Mr Trichet continually attempts to distract the uninformed observer by insisting that the ECB has taken steps to neutralise the increased liquidity and inflationalry pressures created by such short-sighted purchases. Evidently, such a maneuver is technically interesting but it hardly addresses a significant or urgent problem. The current level of ECB's purchases of Greek junk bonds is not going to provoke immediate or significant inflation in the Eurozone.
The significant and most important effect of the ECB decison to purchase junk bonds issued by the PIIGS must, however, be addressed. Symbolically and in fact, the ECB's actions and new policy gave official encouragement and support to profligate and irresponsible deficit expenditures by the PIIGS. Expeditures over which the ECB had no effective means of control. Not only that, the ECB decision converted the Greek deficit problem, into a Eurozone crisis, by deliberately and unnecessarily placing the credibility of Eurozone institutions at risk. The ECB action also raised the suspicion of a gratuitous bail out for foolish German and French banks that lent rather too generously to the Greek government.
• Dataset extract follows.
Hf₃TaAl₂C₂ (P3m1, no. 156) / isotropic Eliashberg theory in r2SCAN / superconducting temperature by isotropic Eliashberg theory 0.0 K
MgCd₂S₃ (Cmc2₁, no. 36) / AMSET without the carriers' screening of phonons (r2SCAN's bands fitted to HSE06's, with spin-orbit coupling) / share of polar phonons in the pure crystal's scattering of electrons at 600 K 94 % / ratio of the best axis's peak power factor with electrons at 600 K by AMSET to the worst axis's at that doping 1.1 / peak power factor with electrons at 600 K by AMSET along the best axis 3.2 μW/(cm K²) / conductivity with 10¹⁹ electrons per cm³ at 600 K by AMSET 66 S/cm / mobility with 10¹⁹ electrons per cm³ at 600 K by AMSET 41 cm²/(V s)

Little wonder that the financial markets reacted badly and magnified the Greek difficulties, and a possible restructuring of Greek debt, into a crisis threatening the stability of the whole Eurozone. Reasonably, markets started to seriously question the judgement, the rationality, and decision-making abilities of European 'leaders', and inevitably lost confidence in the euro and European financial institutions.
Ironically, the underlying economic realities should be supporting an appreciation of the euro in comparision with the dollar. The ECB and Euopean leaders are playing with fire when they lurch from indecision to panic regulation and largess. The secondary and unforeseen consequences of ECB and Council actions require steadier hands, more patience, and greater wisdom.
Most of all, Europe requires appropriate institutions, procedures, and effective penalties for financial irresponsibility. Their absence is the direct result of the deliberate decisions made by those who too often protected their own narrow interests despite styling themselves 'European leaders'.